Says state law requires cost study of company- vs. public-run facilities
2011-09-14T00:00:00Z Group files suit to halt new private- prison dealsHoward Fischer Capitol Media Services Arizona Daily Star
September 14, 2011 12:00 am  • 

PHOENIX - A Quaker group has filed suit to block the state from awarding any more contracts for private prisons until a better cost analysis is done.

The lawsuit, filed Monday, notes that the Department of Corrections is supposed to award a contract for 5,000 additional private prison beds as early as the end of the week. Four companies have been chosen as finalists.

But attorney Stacey Scheff, representing the Arizona Friends Service Committee, said a 1987 state law requires the agency to first determine if a private firm can provide the same quality as the state at a lower cost, considering security, inmate programs, health services and food services.

"They've never done a study. They've admitted they've never done a study," she said. Only now is the state in the process of completing the first one.

"It will be done in January - four months after they actually award the contract," she said.

Scheff has asked Maricopa County Superior Court Judge Arthur Anderson to rule that no new contracts can be awarded until the study is done.

Gubernatorial press aide Matthew Benson said the state will fight the lawsuit.

Scheff said the general law requiring a study that has been in place for more than 20 years takes precedence over legislation requiring more private prison beds.

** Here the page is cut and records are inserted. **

Relaxed structures: La2CoGe2

In La2CoGe2, a fraction x of the Ge atoms was replaced by Si. Every composition used one cell of 10 atoms with 4 of these sites, and the atoms and the lattice relaxed.

La2CoGe2 (C2/m), relaxed in PBEsol (Quantum ESPRESSO):
{"group": "C2/m", "cell": {"a": 11.089, "b": 4.143, "c": 11.004, "beta": 117.84}, "sites": [["Co", "4i", 0.0443, 0.5, 0.8011], ["Ge", "4i", 0.0418, 0, 0.91], ["Ge", "4i", 0.1104, 0.5, 0.6217], ["La", "4i", 0.1053, 0, 0.3954], ["La", "4i", 0.2082, 0.5, 0.1423]]}

La4Co2SiGe3 (Cm), relaxed in PBEsol (Quantum ESPRESSO):
{"group": "Cm", "cell": {"a": 11.094, "b": 4.112, "c": 10.928, "beta": 117.53}, "sites": [["Co", "2a", 0.0442, 0.5, 0.8009], ["Co", "2a", 0.4569, 0, 0.1922], ["Ge", "2a", 0.0354, 0, 0.9117], ["Ge", "2a", 0.1112, 0.5, 0.6213], ["Ge", "2a", 0.3914, 0, 0.376], ["La", "2a", 0.1083, 0, 0.396], ["La", "2a", 0.2077, 0.5, 0.1417], ["La", "2a", 0.289, 0, 0.8616], ["La", "2a", 0.3955, 0.5, 0.6054], ["Si", "2a", 0.4604, 0.5, 0.0932]]}

La2CoSiGe (Cm), relaxed in PBEsol (Quantum ESPRESSO):
{"group": "Cm", "cell": {"a": 11.054, "b": 4.116, "c": 10.868, "beta": 117.83}, "sites": [["Co", "2a", 0.0402, 0.5, 0.8071], ["Co", "2a", 0.456, 0, 0.2025], ["Ge", "2a", 0.1047, 0.5, 0.621], ["Ge", "2a", 0.4642, 0.5, 0.0889], ["La", "2a", 0.1086, 0, 0.3971], ["La", "2a", 0.2131, 0.5, 0.1412], ["La", "2a", 0.291, 0, 0.8572], ["La", "2a", 0.3886, 0.5, 0.5995], ["Si", "2a", 0.0378, 0, 0.906], ["Si", "2a", 0.3957, 0, 0.3796]]}

La4Co2Si3Ge (Cm), relaxed in PBEsol (Quantum ESPRESSO):
{"group": "Cm", "cell": {"a": 11.016, "b": 4.119, "c": 10.802, "beta": 118.0}, "sites": [["Co", "2a", 0.0409, 0.5, 0.7964], ["Co", "2a", 0.4598, 0, 0.1967], ["Ge", "2a", 0.0344, 0, 0.9103], ["La", "2a", 0.115, 0, 0.4028], ["La", "2a", 0.2107, 0.5, 0.1451], ["La", "2a", 0.286, 0, 0.8581], ["La", "2a", 0.3888, 0.5, 0.5986], ["Si", "2a", 0.1007, 0.5, 0.6175], ["Si", "2a", 0.402, 0, 0.3798], ["Si", "2a", 0.4616, 0.5, 0.0947]]}

La2CoSi2 (C2/m), relaxed in PBEsol (Quantum ESPRESSO):
{"group": "C2/m", "cell": {"a": 11.02, "b": 4.092, "c": 10.72, "beta": 117.79}, "sites": [["Co", "4i", 0.0395, 0.5, 0.803], ["La", "4i", 0.1142, 0, 0.4022], ["La", "4i", 0.2127, 0.5, 0.1413], ["Si", "4i", 0.0332, 0, 0.9075], ["Si", "4i", 0.0988, 0.5, 0.6197]]}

The state has had inmates in private prisons for more than a decade. The latest figures from the Department of Corrections show more than 6,400 state inmates in private prisons, out of a total inmate population of more than 40,000.

Objections to private prisons boiled over last year when three violent criminals escaped from a private prison in Kingman last year. All eventually were recaptured, but not before an Oklahoma couple, kidnapped at a New Mexico rest area, was murdered.

A study found that both failures by the prison operators and inadequate state oversight were factors.

Scheff also represents Joyce and Oralee Clayton Sr., whose son is an inmate at the Kingman facility, where Scheff said there have been a series of violent racial conflicts that guards were not properly trained to handle.